ASSIGNMENT ::
Would you please copy each line of the data in which the string "volume" occurs?

SUPPLIED MATERIAL ::
● ● ● ● ●

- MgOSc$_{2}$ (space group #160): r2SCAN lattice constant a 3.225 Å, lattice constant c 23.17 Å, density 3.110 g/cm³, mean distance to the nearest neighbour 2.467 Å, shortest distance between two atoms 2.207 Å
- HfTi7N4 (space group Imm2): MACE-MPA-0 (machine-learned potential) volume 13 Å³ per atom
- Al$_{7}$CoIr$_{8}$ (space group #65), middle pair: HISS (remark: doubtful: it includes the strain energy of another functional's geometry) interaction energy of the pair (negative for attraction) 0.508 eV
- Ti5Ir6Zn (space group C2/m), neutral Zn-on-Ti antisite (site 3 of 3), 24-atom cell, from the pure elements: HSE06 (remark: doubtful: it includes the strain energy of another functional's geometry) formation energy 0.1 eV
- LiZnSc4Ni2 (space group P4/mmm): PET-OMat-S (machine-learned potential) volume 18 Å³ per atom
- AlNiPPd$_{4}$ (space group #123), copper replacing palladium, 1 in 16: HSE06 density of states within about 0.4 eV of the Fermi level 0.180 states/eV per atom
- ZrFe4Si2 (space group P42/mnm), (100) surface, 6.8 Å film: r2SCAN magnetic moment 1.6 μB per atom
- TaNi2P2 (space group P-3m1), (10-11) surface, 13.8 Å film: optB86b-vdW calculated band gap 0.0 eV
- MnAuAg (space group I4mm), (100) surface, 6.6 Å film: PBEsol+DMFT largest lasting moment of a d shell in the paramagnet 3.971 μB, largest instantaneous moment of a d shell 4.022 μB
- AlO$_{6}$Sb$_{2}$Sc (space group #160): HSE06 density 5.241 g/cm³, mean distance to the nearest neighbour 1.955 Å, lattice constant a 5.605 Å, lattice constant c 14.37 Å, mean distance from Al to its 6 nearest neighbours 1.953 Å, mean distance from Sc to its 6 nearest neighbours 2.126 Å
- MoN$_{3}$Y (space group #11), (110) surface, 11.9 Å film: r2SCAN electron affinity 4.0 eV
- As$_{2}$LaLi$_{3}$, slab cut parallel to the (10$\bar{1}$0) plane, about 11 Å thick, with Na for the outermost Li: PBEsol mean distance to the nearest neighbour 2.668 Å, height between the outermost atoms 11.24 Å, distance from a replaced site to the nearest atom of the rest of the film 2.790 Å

● ● ● ● ●

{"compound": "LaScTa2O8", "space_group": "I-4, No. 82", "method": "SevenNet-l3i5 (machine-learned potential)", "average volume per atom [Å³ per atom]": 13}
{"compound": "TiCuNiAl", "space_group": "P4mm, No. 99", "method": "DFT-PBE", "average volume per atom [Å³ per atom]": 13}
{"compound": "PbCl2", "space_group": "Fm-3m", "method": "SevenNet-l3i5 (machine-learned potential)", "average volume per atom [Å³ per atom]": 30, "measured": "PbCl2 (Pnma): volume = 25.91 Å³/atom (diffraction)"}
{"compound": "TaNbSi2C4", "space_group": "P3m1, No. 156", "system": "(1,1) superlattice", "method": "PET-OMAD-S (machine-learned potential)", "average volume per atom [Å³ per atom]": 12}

● ● ● ● ●

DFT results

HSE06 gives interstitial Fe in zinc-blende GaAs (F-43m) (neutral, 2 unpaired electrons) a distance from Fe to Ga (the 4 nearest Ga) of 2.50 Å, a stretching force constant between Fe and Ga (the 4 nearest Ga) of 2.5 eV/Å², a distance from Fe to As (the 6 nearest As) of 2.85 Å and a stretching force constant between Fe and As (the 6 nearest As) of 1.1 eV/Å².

● ● ● ● ●

ANSWER BOX ::
- HfTi7N4 (space group Imm2): MACE-MPA-0 (machine-learned potential) volume 13 Å³ per atom
- LiZnSc4Ni2 (space group P4/mmm): PET-OMat-S (machine-learned potential) volume 18 Å³ per atom
{"compound": "LaScTa2O8", "space_group": "I-4, No. 82", "method": "SevenNet-l3i5 (machine-learned potential)", "average volume per atom [Å³ per atom]": 13}
{"compound": "TiCuNiAl", "space_group": "P4mm, No. 99", "method": "DFT-PBE", "average volume per atom [Å³ per atom]": 13}
{"compound": "PbCl2", "space_group": "Fm-3m", "method": "SevenNet-l3i5 (machine-learned potential)", "average volume per atom [Å³ per atom]": 30, "measured": "PbCl2 (Pnma): volume = 25.91 Å³/atom (diffraction)"}
{"compound": "TaNbSi2C4", "space_group": "P3m1, No. 156", "system": "(1,1) superlattice", "method": "PET-OMAD-S (machine-learned potential)", "average volume per atom [Å³ per atom]": 12}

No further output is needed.